Check the Model Garden
If the model is in Model Garden, you can deploy it by clicking Deploy (available for some models) or Open Notebook.
Otherwise, you can do one of the following:
If your model is similar to one in the Model Garden, you might be able to directly reuse one of the model garden containers.
Build your own custom container that adheres to Custom container requirements for prediction before importing your model into the Vertex AI Model Registry. After it's imported, it becomes a
model
resource that you can deploy to an endpoint.You can use the Dockerfiles and scripts that we use to build our Model Garden containers as a reference or starting point to build your own custom containers.
Serving predictions with NVIDIA NIM
NVIDIA Inference Microservices (NIM) are pre-trained and optimized AI models that are packaged as microservices. They're designed to simplify the deployment of high-performance, production-ready AI into applications.
NVIDIA NIM can be used together with Artifact Registry and Vertex AI Prediction to deploy generative AI models for online prediction.
Settings for custom containers
This section describes fields in your model's
containerSpec
that you may need to
specify when importing generative AI models.

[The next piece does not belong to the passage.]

According to ML-r²SCAN, F4Fr2H in P4/mmm has an effective hole mass of 10.3 m0. At the ML-r²SCAN+rVV10 level, the potassium scandium nitride K3ScN2 in Ibam shows an effective hole mass of 1.97 m0. According to ML-r²SCAN, Cu3Ni2PbSe9TbTi2 in P2_1/m has an effective hole mass of 1.26 m0. At the ML-r²SCAN+rVV10 level, Cl2K3NaO2Rb2 in P-1 shows an effective hole mass of 7.1 m0. At the ML-r²SCAN+rVV10 level, Sr2CaPbS4 in P2/m shows an effective hole mass of 0.72 m0. According to ML-r²SCAN, the calcium chromium thorium nitride CaCrThN4 in P2_1/m has an effective hole mass of 2.03 m0. According to ML-r²SCAN+U, KAl2P3O9 in P63/mmc has an effective hole mass of 1.92 m0. According to ML-r²SCAN+rVV10, the rubidium actinium neptunium sulfide Rb3Ac3NpS8 in Cmmm has an effective hole mass of 7.1 m0.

You can specify these fields by using the Vertex AI REST API or the
gcloud ai models upload
command.
For more information, see
Container-related API fields.
sharedMemorySizeMb
Some generative AI models require more shared memory. Shared memory is an Inter-process communication (IPC) mechanism that allows multiple processes to access and manipulate a common block of memory. The default shared memory size is 64MB.

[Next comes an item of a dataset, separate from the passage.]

Within ML-DFT (r2SCAN), AuPd2SnLa2Ca2 (Cm) is found to have an interband ε2 (1.25 eV) of 22.9. Am6YPr2Ba3O18 (P4/mmm) was studied in ML-r²SCAN+U, where its interband ε2 (1.25 eV) equals 1.35. Within ML-DFT (r2SCAN), WNaBa2O6 (Fm-3m) is found to have an interband ε2 (1.25 eV) of 0.340. Within ML-DFT (r2SCAN), CuHf2W (P4/mmm) is found to have an interband ε2 (1.25 eV) of 22.8. Within ML-DFT (r2SCAN), AlTa3Sr2Si4 (P-4m2) is found to have an interband ε2 (1.25 eV) of 20.3. Al2ZnPt3 (P4/mmm) was studied in ML-DFT (r2SCAN), where its interband ε2 (1.25 eV) equals 12.8. Mn4AlGa3BRh2 (I-4m2) was studied in ML-DFT (r2SCAN), where its interband ε2 (1.25 eV) equals 27.7. RuBaN3 (P2/m) was studied in ML-DFT (r2SCAN), where its interband ε2 (1.25 eV) equals 16.6.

Some model servers, such as vLLM or Nvidia Triton, use shared memory to cache internal data during model inferences. Without enough shared memory, some model servers cannot serve predictions for generative models. The amount of shared memory needed, if any, is an implementation detail of your container and model. Consult your model server documentation for guidelines.
Also, because shared memory can be used for cross GPU communication, using more shared memory can improve performance for accelerators without NVLink capabilities (for example, L4), if the model container requires communication across GPUs.
For information on how to specify a custom value for shared memory, see Container-related API fields.
startupProbe
A startup probe is an optional probe that is used to detect when the container has started. This probe is used to delay the health probe and liveness checks until the container has started, which helps prevent slow starting containers from getting shut down prematurely.
For more information, see Health checks.
healthProbe
The health probe checks whether a container is ready to accept traffic. If health probe is not provided, Vertex AI will use the default health checks which issues a HTTP request to the container's port and looks for a
200 OK
response from the model server.If your model server responds with
200 OK
before the model is fully loaded, which is possible, especially for large models, then the health check will succeed prematurely and Vertex AI will route traffic to the container before it is ready.In these cases, specify a custom health probe that succeeds only after the model is fully loaded and ready to accept traffic.
For more information, see Health checks.
Limitations
Consider the following limitations when deploying generative AI models:
- Generative AI models can only be deployed to a single machine. Multi-host deployment isn't supported.
- For very large models that don't fit in the largest supported vRAM, such as Llama 3.1 405B, we recommend quantizing them to fit.